Photo Spotlights

  • January 26, 2011

    Fourth-year industrial design students are busy fabricating chairs they designed and created using Wilsonart laminate. The project is part of a partnership with Wilsonart International, spearheaded by RIT professor Josh Owen. Next month, the students’ final chair designs will be juried by international design professionals. The winning student design will be among those featured at the International Contemporary Furniture Fair in May in New York City. The top student will win a $1,000 scholarship.
  • January 25, 2011

    Gerard DeLone, a chocolate lover from Facilities and Management Services, sampled a variety of homemade truffles at the Brick City Catering open house on Jan. 21. Customers ordering Valentine’s Day truffles will be entered into a drawing to win a free truffle-making class with chef Autumn Geer, on right.
  • January 24, 2011

    One of America’s best known and widely read poets, Nikki Giovanni, gave the keynote address at the Expressions of King’s Legacy event on Jan. 24. She talked about the strength found in communities, social justice, activism and diversity. Earlier in the day, she met with students from the College of Liberal Arts as part of a poetry seminar class.
  • January 23, 2011

    The Liberal Arts Minor and Concentration Fair on Jan. 21 featured faculty representatives from the more than 40 minors and concentrations offered through the College of Liberal Arts. John Roche, right, associate professor of English, answers questions from Jan Dvorak, a first-year student in the Golisano College of Computing and Information Sciences.

EXERCISE DESCRIPTION:
Use the photo spotlights text to answer these questions.
(a) How much is the scholarship that the top industrial design student will win?
(b) What will customers who order Valentine's Day truffles be entered into a drawing to win?
(c) Which poet gave the keynote address at the Expressions of King's Legacy event?

GIVEN DATA:
Calculated properties

1. MoSeTe in P3m1, lattice fixed to that of MnSeTe: DFT (LDA) computed band gap E_g 0.00 eV
2. SrCa2Te3 in C2/c: DFT-PBEsol directionally averaged hole effective mass (harmonic mean) 0.309 m_0, energy per atom referenced to the Immm atomic arrangement -0.424 meV per atom
3. Ta2W3Co4 in P-3m1, lattice fixed to that of Ta2W3Mo4: DFT (r2SCAN) net magnetic moment μ 0.88 μB per atom
4. TaMnNiRh in I-4m2: DFT (LDA) (remark: doubtful: it includes the strain energy of another functional's geometry) ΔE_f -0.24 eV/atom
5. NbW2Se4Te2 in P3m1: rVV10 atomic volume 24.0 Å3/atom
6. Ni8Zn in I4/mmm, uniaxial strain ε = -2% along [110]: DFT-PBEsol unit-cell parameter a 7.352 Å, cell length c 3.514 Å, calculated density 9.357 g/cm³, mean nearest-neighbour distance 2.427 Å, min. Ni–1NN distance 2.420 Å, maximum first-shell bond length around nickel 2.503 Å
7. TiMo3Se5Te3 in Cm, +2.25% biaxial (100) strain at constant perpendicular cell length: rev-vdW-DF2 near-Fermi-level density of states (DOS, window half-width ≈ 0.4 eV) 0.414 states/eV per atom, elastic strain energy 10.41 meV per atom, mean in-plane stress σ_∥ (positive = tensile) 3.228 GPa
8. AgNi2VS4 in P-42m, +1% (001) biaxial strain: DFT-PBEsol electron spin polarization in an energy window around E_F -44.97 %, highest spin magnetic moment among all atomic sites 0.493 μ_B, magnetocrystalline anisotropy K per atom (K > 0 for an easy axis) 0.017 meV per atom, magnetocrystalline anisotropy energy per unit volume (positive values favor an easy axis) 0.136 MJ/m³, μ_orb of the most magnetic element 0.055 μ_B, elastic strain energy 1.254 meV per atom
9. V3Fe4 in I4/mmm, +1% (001) biaxial strain: PET-OMat-S (machine-learned potential) atomic volume 12.2 Å3/atom
10. Ga5N3As2 in Cm: MACE-MPA-0 (machine-learned potential) ΔE_f -0.21 eV/atom
11. LaNi4Al3 in R-3m: PET-OMat-S (machine-learned potential) (remark: without LO-TO splitting) highest Γ-point phonon frequency 368 1/cm
12. BaVO3 in P21/m: BEEF-vdW highest spin magnetic moment among all atomic sites 0.976 μ_B
13. SbVO4 in I41/a: DFT-PBEsol median optical transition energy 3.851 eV, directionally averaged hole effective mass (harmonic mean) 0.828 m_0
14. Y3Co2Zn4 in P-6: DFT-PBEsol near-Fermi-level density of states (DOS, window half-width ≈ 0.2 eV) 0.778 states/eV per atom
15. IrN2 in P21/c, +0.5% uniaxial strain along [010]: PET-OMat-S (machine-learned potential) atomic volume 9.4 Å3/atom
16. RuPN in Cm: DFT-PBEsol near-Fermi-level density of states (DOS, window half-width ≈ 0.4 eV) 0.253 states/eV per atom, energy per atom referenced to the Pmn21 atomic arrangement 52.74 meV per atom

Calculated properties

Compound, Symmetry, Case, lab value, Functional, Remark, Result
delafossite CuScO2, R-3m, at 6 GPa, -, PBE, -, N(E) within ~0.2 eV of EF 1.051 states/eV per atom
YNbO4, P-4m2, -, -, SevenNet-0 (machine-learned potential), -, lowest ω_opt(Γ) (< 0 if imaginary) -140.0 cm-1
TaWCo6, P-6m2, -2% biaxial strain in the (10-10) plane, -, PBE, doubtful, N(E) within ~0.2 eV of EF 0.982 states/eV per atom; E_strained − E_unstrained 14.50 meV per atom
MoCoNiSi3, R3m, -0.8% (0001) biaxial strain, -, PBEsol, -, calculated electronic band gap 0.00 eV
ZrSn2S6, C2/m, -0.75% (001) biaxial strain, -, PBEsol, -, electron band mass 0.70 m_e
Al3P2As, P3m1, "biaxially strained by -2.4% in the (0001) plane, cell otherwise fixed", -, PBEsol, -, static dielectric constant κ 10.6
HfNb2CN2, P3m1, -, -, PET-OMAD-S (machine-learned potential), -, ΔHf -1.21 eV per atom
NbP, P-6m2, on the lattice of WP, unstrained NbP (I41md): bulk modulus = 207 GPa (synchrotron XRD in a diamond anvil cell), PET-OMAD-S (machine-learned potential), -, bulk elastic modulus 262 GPa
ZrPtSi2, Pmn2_1, +3% (001) biaxial strain, -, PBEsol, -, N(E) within ~0.2 eV of EF 0.298 states/eV per atom; E_strained − E_unstrained 24.26 meV per atom; mean biaxial stress (tension positive) 7.969 GPa
ordered K0.4Na0.6Cl, I4/mmm, -, -, PET-MAD-S 1.6 (machine-learned potential), -, ΔHf -2.13 eV per atom
NbMo3S4Se4, P3m1, -, -, GFN1-xTB (tight binding), doubtful: it relaxed to a cell whose proportions differ from the given one's by over 8%, N(E) within ~0.4 eV of EF 0.283 states/eV per atom
ordered Ge0.1Si0.9, I-4, -, -, GFN1-xTB (tight binding), -, bulk elastic modulus 82 GPa
ordered Hf0.75Zr0.25O2, Amm2, -0.8% uniaxial deformation along [100], -, PBEsol, -, distance from Zr to its farthest first-shell neighbor 2.078 Å; average lateral strain 0.278 %
cristobalite-type BAsO4, -, -1.5% (001) biaxial strain, -, HSE06@PBE, -, calculated electronic band gap 6.36 eV
LaLuO3, R-3c, -, -, r²SCAN, -, orientationally averaged effective hole mass (harmonic average) 0.971 m_e
Al3BN4, P-43m, +2.4% (001) biaxial strain, -, PET-OMat-S (machine-learned potential), -, atomic volume 9.6 Å^3/atom
ZrTiN2O, Cc, "biaxially strained by -3% in the (001) plane, cell otherwise fixed", -, HSE06+D3(BJ)-ATM, -, calculated Eg^dir 3.030 eV
quartz-type GeO2, -, -, highest zone-centre phonon = 960 cm⁻¹ (Raman), PBEsol, without LO-TO splitting, highest-frequency Γ mode without LO–TO splitting 903 cm-1
ordered Cd0.25Zn0.75S, P3m1, -, -, PBEsol, -, lowest ω_opt(Γ) (< 0 if imaginary) 40.67 cm-1
Li4TaBiNb2O12, R3, "+3% [0001] uniaxial strain, lateral dimensions fixed", -, PBEsol, -, mean nearest-neighbor separation 1.961 Å; minimum first-shell distance around Li 1.978 Å; distance from Li to its farthest first-shell neighbor 2.260 Å
Sc5Al2N7, R-3m, -, -, PBE, -, ΔHf -1.66 eV per atom
Ba2YGaTe5, Cmc2_1, "-3.6% [001] uniaxial strain, lateral dimensions fixed", -, LDA, doubtful, E_strained − E_unstrained 6.984 meV per atom
InP, -, -, volume = 25.41 Å³/atom (diffraction), GFN1-xTB (tight binding), -, atomic volume 26.7 Å^3/atom
AuMnAs, P4/nmm, -, -, r²SCAN+rVV10, not the ground state, net magnetization 0.00 μB per atom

THE COMPLETED TASK:
(a) $1,000
(b) A free truffle-making class with chef Autumn Geer
(c) Nikki Giovanni